13673 pts/8    Ss     0:00  |   \_ -bash
13711 pts/8    Sl+    0:02  |   |   \_ python /usr/sbin/sosreport
13908 pts/8    S+     0:00  |   |       \_ /usr/sbin/lsof -b +M -n -l
25471 pts/8    Z+     0:00  |   |       \_ [cp] <defunct>

I ran into this situation on a system where an admin had run a "umount -lf" of
an unresponsive NFS file system. This means that the mount is detached from the
namespace and "lazy-umounted" when all references to it close. Since entries in
/proc/<pid> directories may still point at entries in this file system the lsof
spawned by sosreport may block accessing them.

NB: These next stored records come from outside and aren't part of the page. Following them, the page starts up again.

Zn -2.325 -12.699 13.998
P -2.366 -9.126 13.957
Zn -2.321 -5.425 13.954
P -2.363 -1.865 13.96
P -0.966 -10.78 14.193
P -0.96 -3.519 14.19
P 7.852 -3.517 14.17
P -1.047 -7.407 14.289
P -1.045 -0.146 14.296
P 7.758 -0.142 14.28
P 3.425 -7.132 15.152
P 3.345 -3.752 15.257
P 4.741 -5.415 15.473
Zn 4.701 -1.839 15.493
P -0.261 -7.804 16.32
Zn -0.15 -10.216 16.398
Zn -0.124 -2.929 16.376
Zn 8.683 -2.945 16.361
Zn 1.688 -6.569 16.756
P 1.831 -4.162 16.817
Zn 5.681 -5.473 17.626
P 6.946 -3.492 17.959
P 2.544 -7.147 18.949
P 3.931 -5.484 19.199

Li in place of one Zn atom (LiP32Zn15, charge +1), loosely relaxed in r2SCAN:
48
Lattice="7.1996 0 7.3599 1.611 7.2639 -7.3591 -1.611 7.2639 7.3591" pbc="T T T"
P 1.628 5.526 -4.476
Zn 1.654 9.099 -4.363
P 3.015 7.176 -4.204
Zn 3.889 6.574 -2.039
P 5.857 7.803 -1.63
P 0.876 5.382 -0.776
Zn 1.026 9.079 -0.806
P 0.844 12.695 -0.796
Zn 0.905 1.857 -0.696
P 2.282 3.737 -0.567
P 2.232 11.052 -0.477
P 2.182 7.111 -0.391
P 6.623 7.444 0.415
P 2.995 6.745 1.604
Li 3.184 4.232 1.667
Zn 3.089 11.622 1.663
Zn 4.881 8.032 1.985
P 5.056 10.412 2.038
P 0.059 5.476 2.89
Zn 0.151 9.066 2.993
P 1.453 7.143 3.109
P 1.338 11.074 3.188
P 1.358 3.753 3.283
P 5.951 3.491 4.073
P 5.818 10.796 4.076
P 5.734 7.393 4.183
Zn 7.139 5.521 4.473
P 7.073 9.062 4.542
P 2.098 11.444 5.212
P 2.113 4.157 5.285
Zn 2.247 6.554 5.306
Zn 4.016 10.191 5.54
Zn 4.094 2.945 5.661
P 4.192 7.79 5.704
P 0.549 7.149 6.915
P 4.919 10.976 7.628
P 4.983 7.333 7.696
P 4.967 3.54 7.845
Zn 6.36 5.413 8.122
Zn 6.34 12.799 8.113
P 6.334 1.88 8.187
P 5.875 9.22 8.426
P 1.278 6.75 8.951
Zn 3.303 7.707 9.385
P 3.888 10.094 9.382
P 4.176 7.369 11.577
Zn 5.534 5.473 11.79
P 5.582 9.018 11.894

Li in place of one Zn atom (LiP64Zn31, charge -1), relaxed in r2SCAN:
96
Lattice="7.1996 -7.2639 7.3599 7.1996 7.2639 7.3599 -10.4216 -7.2639 7.3584" pbc="T T T"
P 0.041 -1.761 2.908
P 1.444 -0.108 3.141
P -2.975 -3.772 4.123
Zn -1.702 -1.792 4.458
P 2.156 -3.099 5.258
Zn 2.299 -0.691 5.32
Zn -4.714 -4.313 5.726
Zn 4.111 -4.332 5.712
Zn 4.111 2.945 5.688
P 4.255 0.532 5.775
Zn -0.705 -5.438 6.569
P -0.763 -1.867 6.589
P 0.646 -3.519 6.816
P 0.555 -0.145 6.914
P -3.768 -7.125 7.795
P 5.041 -7.118 7.796
P 5.051 0.139 7.803
P -3.851 -3.772 7.911
P 4.953 -3.745 7.895
P 4.943 3.516 7.888
P -2.434 -5.415 8.118
P 6.359 -5.396 8.126
Zn -2.518 -1.851 8.134
Zn 6.339 -1.846 8.143
P 6.355 1.873 8.132
Zn 6.305 5.423 8.136
P -7.46 -7.785 8.945
P 1.352 -7.798 8.943
P 1.35 -0.53 8.944
Zn 1.483 -2.937 9.003
Zn 3.303 -6.568 9.388
Zn -5.5 -6.535 9.393
P -5.363 -4.157 9.449
Zn 3.309 0.7 9.389
P 3.44 -4.162 9.453
P 3.435 3.108 9.452
P -1.571 -9.03 10.258
Zn -1.526 -5.484 10.258
Zn 7.287 -5.452 10.268
P -1.573 -1.766 10.263
P 7.244 -1.771 10.279
Zn 7.285 1.785 10.265
P -0.159 -7.385 10.501
P -0.165 -0.119 10.499
P 8.642 -0.103 10.498
P -0.258 -3.49 10.592
P 8.543 -3.501 10.632
P 8.552 3.775 10.593
P -4.568 -11.035 11.484
P -4.558 -3.797 11.457
P 4.235 -3.776 11.481
P -4.659 -7.153 11.575
P 4.133 -7.149 11.577
P 4.138 0.119 11.578
Zn -3.297 -9.053 11.836
P -3.248 -5.509 11.822
P 5.543 -5.507 11.808
Zn -3.324 -1.802 11.81
Zn 5.509 -1.784 11.812
P 5.542 1.772 11.805
P 0.524 -10.379 12.597
P 0.536 -3.102 12.622
P 9.33 -3.123 12.63
Zn 0.664 -7.974 12.696
Zn 0.677 -0.693 12.688
Zn 9.492 -0.717 12.667
P 2.621 -6.741 13.135
Zn 2.491 -4.334 13.068
P 2.629 0.54 13.132
P 11.442 0.525 13.124
Zn -2.318 -12.665 13.923
P -2.355 -9.143 13.945
Zn -2.324 -5.438 13.938
Zn 6.48 -5.424 13.939
P -2.377 -1.863 13.942
P 6.441 -1.872 13.949
P -0.944 -10.792 14.152
P -0.976 -3.517 14.18
P 7.841 -3.523 14.206
P -1.064 -7.395 14.285
P 7.763 -0.153 14.27
P -1.064 -0.139 14.276
P 3.406 -7.125 15.167
P 3.34 -3.747 15.247
P 4.732 -5.409 15.481
Zn 4.698 -1.837 15.489
P -0.275 -7.753 16.303
Li -0.136 -10.187 16.372
Zn -0.129 -2.927 16.361
Zn 8.677 -2.938 16.363
Zn 1.647 -6.537 16.742
P 1.835 -4.142 16.814
Zn 5.672 -5.473 17.611
P 6.946 -3.493 17.924
P 2.523 -7.149 18.914
P 3.933 -5.508 19.164

Bi in place of one P atom (BiP31Zn16, charge -2), loosely relaxed in r2SCAN:
48
Lattice="7.1996 0 7.3599 1.611 7.2639 -7.3591 -1.611 7.2639 7.3591" pbc="T T T"
Zn 1.662 8.985 -4.467
P 1.657 5.475 -4.432
P 3.05 7.123 -4.172
Zn 3.912 6.554 -2.027
P 5.93 7.663 -1.598
Zn 0.889 1.819 -0.765
P 0.84 5.389 -0.776
Zn 0.83 9.048 -0.759
P 0.786 12.648 -0.744
P 2.254 3.738 -0.522
P 2.166 7.114 -0.476
P 2.072 10.961 -0.293
P 6.615 7.362 0.497
Zn 3.129 4.336 1.587
P 2.951 6.721 1.581
Zn 3.09 11.607 1.715
Zn 4.872 7.985 2.021
P 5.065 3.091 2.099
P 5.068 10.373 2.076
P 0.02 5.491 2.833
P 1.289 3.729 2.929
Zn 0.107 9.032 2.86
P 1.435 7.126 3.118
P 1.372 11.026 3.254
P 5.908 3.438 4.141
P 5.835 10.742 4.132
P 5.73 7.388 4.179
Zn 7.11 5.477 4.464
P 7.148 9.022 4.456
Bi 2.314 4.154 5.296
Zn 2.246 6.792 5.321
P 2.137 11.422 5.285
Zn 4.121 10.225 5.711
Zn 4.391 2.716 5.759
P 4.244 7.857 5.752
P 0.522 7.105 6.921
P 4.954 7.404 7.807
P 4.993 3.476 7.88
P 4.938 10.767 7.871
P 6.351 1.793 8.145
Zn 6.254 5.458 8.095
P 6.304 9.094 8.138
Zn 6.275 12.686 8.179
P 1.32 6.725 8.97
Zn 3.258 7.966 9.392
P 4.193 7.326 11.518
Zn 5.557 5.426 11.806
P 5.602 8.971 11.797

Bi in place of one P atom (BiP63Zn32), relaxed in r2SCAN:
96
Lattice="7.1996 -7.2639 7.3599 7.1996 7.2639 7.3599 -10.4216 -7.2639 7.3584" pbc="T T T"
P 0.039 -1.762 2.907
P 1.445 -0.113 3.142
P -2.963 -3.781 4.115
Zn -1.698 -1.793 4.46
P 2.145 -3.098 5.266
Zn 2.274 -0.69 5.325
Zn -4.697 -4.332 5.712
Zn 4.128 -4.281 5.706
P 4.301 0.425 5.771
Zn 4.395 2.737 5.764
Zn -0.745 -5.4 6.589
P -0.768 -1.863 6.592
P 0.638 -3.511 6.828
P 0.547 -0.138 6.923
P -3.793 -7.116 7.807
P 5.006 -7.13 7.773
P 5.06 0.101 7.815
P -3.877 -3.754 7.906
P 4.953 -3.759 7.899
P 5.014 3.482 7.923
P -2.473 -5.397 8.136
P 6.335 -5.431 8.112
Zn 6.308 -1.854 8.121
Zn -2.516 -1.845 8.139
P 6.389 1.816 8.15
Zn 6.31 5.43 8.133
P -7.462 -7.8 8.95
P 1.358 -0.537 8.942
P 1.363 -7.803 8.951
Zn 1.486 -2.942 9.008
Zn -5.51 -6.574 9.406
Zn 3.303 -6.565 9.396
Zn 3.313 0.684 9.395
P 3.451 3.089 9.442
P -5.374 -4.171 9.478
P 3.441 -4.165 9.457
Zn -1.484 -5.491 10.241
Zn 7.244 -5.505 10.234
P 7.212 -1.751 10.229
P -1.546 -9.049 10.259
P -1.561 -1.767 10.261
Zn 7.286 1.798 10.27
P 8.479 -3.517 10.368
P -0.147 -7.396 10.498
P -0.152 -0.122 10.499
P 8.618 -0.104 10.466
P -0.248 -3.493 10.599
P 8.552 3.775 10.598
P -4.558 -11.042 11.47
P -4.477 -3.815 11.476
P 4.232 -3.776 11.487
P -4.609 -7.204 11.561
P 4.141 -7.152 11.581
P 4.155 0.104 11.579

Version-Release number of selected component (if applicable):
sos-1.7-9.1.el5

How reproducible:
100% on this host.

Steps to Reproduce:
[ one example - there are probably lots more ]
1. Mount an nfs file system
2. Make the server go away
3. Try an operation on the fs (e.g. ls /mount/point)
4. Lazy/background umount (umount -fl /mount/point)
5. Run sosreport
  
Actual results:
sosreport appears to hang waiting for lsof. Progress reaches 100% but the clock
keeps on going up.


Expected results:
sosreport should never hang when run with the default options.

Comment 1 Navid Sheikhol-Eslami 2007-11-22 10:16:07 UTC

*** This bug has been marked as a duplicate of 368261 ***